Aegean tension already taking a toll
Turkey’s decision to escalate tension in the Aegean, certainly in terms of rhetoric, could lead to a military incident. It is a scenario that anyone with any common sense would want to avoid. A development of this nature would seriously damage Greece’s tourism industry – a fundamental pillar of the country’s economy.
But Greece would not be the only one to suffer. Given the fact that Greece’s armed forces have the means and the strength to deal a hefty blow in the event of a Turkish offensive, the impact on Turkey’s economy, which is already rather wobbly, would be irreparable.
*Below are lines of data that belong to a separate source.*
Relaxed surfaces of Ti4ON3 (Pm-3m)

Miller indices refer to the conventional cell with roughly a = 4.3 Å. A slab's termination, or an adsorbate's site, needn't be the most stable one. Unless it was free, the lattice is the bulk crystal's, which may come from another functional.

A (100) slab with N added as an adsorbate (N13O4Ti16), relaxed in RPBE with the first 16 atoms held:
33
Lattice="4.2838 4.2838 0 -4.2838 4.2838 0 0 0 21.1257" pbc="T T F"
N 0 2.142 6.034
N -2.142 4.284 6.034
N 2.142 4.284 6.034
N 0 6.426 6.034
Ti 0 0 6.228
Ti -2.142 2.142 6.18
Ti 2.142 2.142 6.18
Ti 0 4.284 6.228
N 0 0 8.242
O -2.142 2.142 8.242
Ti 0 2.142 8.242
O 2.142 2.142 8.242
Ti -2.142 4.284 8.242
N 0 4.284 8.242
Ti 2.142 4.284 8.242
Ti 0 6.426 8.242
Ti -0.013 0.013 10.316
N 0.005 2.141 10.408
N -2.154 4.285 10.372
Ti -0.005 4.288 10.355
N 2.143 4.279 10.408
N -0.001 6.437 10.372
Ti -2.134 2.134 10.479
Ti 2.135 2.149 10.504
Ti -2.063 4.302 12.37
Ti -0.018 6.347 12.37
Ti -0.067 2.149 12.498
Ti 2.135 4.35 12.498
O -2.236 2.236 12.568
N 0.022 4.262 12.642
O 2.14 2.144 12.663
N -4.186 4.186 12.679
N -0.592 0.592 13.69

A (100) slab with N added as an adsorbate (N13O4Ti16), relaxed in RPBE with the first 16 atoms held:
33
Lattice="4.2838 4.2838 0 -4.2838 4.2838 0 0 0 21.1257" pbc="T T F"
N 0 0 6.002
O -2.142 2.142 6.017
O 2.142 2.142 6.017
N 0 4.284 6.002
Ti 0 2.142 6.246
Ti -2.142 4.284 6.246
Ti 2.142 4.284 6.246
Ti 0 6.426 6.246
Ti 0 0 8.242
Ti -2.142 2.142 8.242
N 0 2.142 8.242
Ti 2.142 2.142 8.242
N -2.142 4.284 8.242
Ti 0 4.284 8.242
N 2.142 4.284 8.242
N 0 6.426 8.242
Ti 0.051 2.085 10.337
Ti 2.197 4.238 10.321
Ti -2.199 4.335 10.337
Ti -0.045 6.481 10.321
O -2.136 2.148 10.408
O 2.14 2.14 10.382
N -0.019 4.265 10.378
N 0.008 0.008 10.46
Ti -0.061 4.222 12.337
N 2.082 4.36 12.387
N 0.076 6.366 12.387
Ti 2.12 6.404 12.425
N -0.014 2.177 12.614
N -2.107 4.27 12.614
Ti 0.065 0.065 12.797
Ti 2.488 2.488 13.183
N 3.481 3.481 14.291

A (100) slab with N added as an adsorbate (N13O4Ti16), relaxed in RPBE with the first 16 atoms held:
33
Lattice="4.2838 4.2838 0 -4.2838 4.2838 0 0 0 21.1257" pbc="T T F"
N 0 0 6.002
O -2.142 2.142 6.017
O 2.142 2.142 6.017
N 0 4.284 6.002
Ti 0 2.142 6.246
Ti -2.142 4.284 6.246
Ti 2.142 4.284 6.246
Ti 0 6.426 6.246
Ti 0 0 8.242
Ti -2.142 2.142 8.242
N 0 2.142 8.242
Ti 2.142 2.142 8.242
N -2.142 4.284 8.242
Ti 0 4.284 8.242
N 2.142 4.284 8.242
N 0 6.426 8.242
Ti 0.006 2.099 10.349
Ti -2.174 4.301 10.317
O -2.135 2.179 10.362
O 2.154 2.153 10.429
N -0.012 4.279 10.375
Ti 2.143 4.329 10.413
Ti 0.007 6.436 10.367
N 0 8.545 10.419
Ti 0.081 4.249 12.358
Ti 2.153 6.287 12.416
Ti 0 0.021 12.51
N -0.067 2.19 12.468
Ti 2.132 2.139 12.58
N -2.077 4.221 12.58
N 0.004 6.401 12.564
N 2.159 4.238 12.663
N -2.687 4.826 13.693

A (100) slab with N added as an adsorbate (N13O4Ti16), relaxed in RPBE with the first 16 atoms held:
33
Lattice="4.2838 4.2838 0 -4.2838 4.2838 0 0 0 21.1257" pbc="T T F"
N 0 0 6.002
O -2.142 2.142 6.017
O 2.142 2.142 6.017
N 0 4.284 6.002
Ti 0 2.142 6.246
Ti -2.142 4.284 6.246
Ti 2.142 4.284 6.246
Ti 0 6.426 6.246
Ti 0 0 8.242
Ti -2.142 2.142 8.242
N 0 2.142 8.242
Ti 2.142 2.142 8.242
N -2.142 4.284 8.242
Ti 0 4.284 8.242
N 2.142 4.284 8.242
N 0 6.426 8.242
Ti 0.05 2.142 10.341
O 2.142 2.142 10.344
Ti 2.142 4.234 10.342
Ti -2.142 4.334 10.341
Ti -0.05 6.426 10.341
N 0 0 10.404
O -2.142 2.142 10.431
N 0 4.284 10.404
Ti -4.283 4.284 12.402
Ti -0.001 4.285 12.402
Ti -2.141 2.141 12.475
N -0.059 2.143 12.49
N -2.142 4.226 12.489
N 2.142 4.343 12.491
N 0.058 6.426 12.49
Ti 2.141 2.142 13.074
N -2.141 6.418 14.725

Relaxed surfaces of Ti7Sn3H2 (Cmmm)

Miller indices refer to the conventional cell with roughly a = 4.2 Å, b = 21.8 Å, c = 4.0 Å. A slab's termination, or an adsorbate's site, needn't be the most stable one. Unless it was free, the lattice is the bulk crystal's, which may come from another functional.

A (010) slab (4 H, 6 Sn and 14 Ti atoms), relaxed in r2SCAN:
24
Lattice="4.1745 0 0 0 7.9485 0 0 0 23.68" pbc="T T F"
Sn 2.087 1.987 7.502
Sn 2.087 5.961 7.502
Ti 0 0 7.574
Ti 0 3.974 7.574
Ti 0 1.987 9.628
Ti 0 5.961 9.628
H 0 0 9.687
Ti 2.087 0 9.684
H 0 3.974 9.687
Ti 2.087 3.974 9.684
Ti 0 0 11.84
Sn 2.087 1.987 11.84
Ti 0 3.974 11.84
Sn 2.087 5.961 11.84
H 0 0 13.993
Ti 2.087 0 13.996
H 0 3.974 13.993
Ti 2.087 3.974 13.996
Ti 0 1.987 14.052
Ti 0 5.961 14.052
Ti 0 0 16.106
Ti 0 3.974 16.106
Sn 2.087 1.987 16.178
Sn 2.087 5.961 16.178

President Recep Tayyip Erdogan would have to think twice before giving an order for military action, even if that were only for a few hours or minutes in the air. Such action would not be like Ankara’s operation against the lightly armed Kurdish forces in Afrin, on the other side of the Turkey’s border with Syria. There would be no winners in such a mini-conflict. Both sides would suffer losses in terms of human lives, weaponry and their economy. Turkey and Greece, as well as international businesses, have invested heavily in tourism both in the Aegean islands as well as along the Turkish coast. A potential conflict – what’s worse, ahead of the summer season – would be disastrous for all sides. For what American or European tourist would want to spend their vacation on a Greek island or in a Turkish coastal resort, instead of at a destination in Italy or Spain, after seeing images of falling fighter jets or sinking gunboats?
The economic repercussions from the arrest of the two Greek soldiers who accidentally crossed the border in the Evros region in early March are already being felt in Turkey. The flow of Greek visitors to Istanbul, Kesan and Edirne, as well as the coastal towns, has stopped, and the daily trips from Thessaloniki, Kavala, Alexandroupoli and Drama to the other side of the Evros River have been suspended, and Turkish businesses are feeling the implications. All that would have an impact on a reasonable leader. But there is no such leader across the Aegean, which means that anything is possible.
Erdogan cannot ignore the price his country would have to pay for overly ambitious aggressive action, but his megalomania, which he also seems to have passed on to his fellow countrymen, appears to trump all else.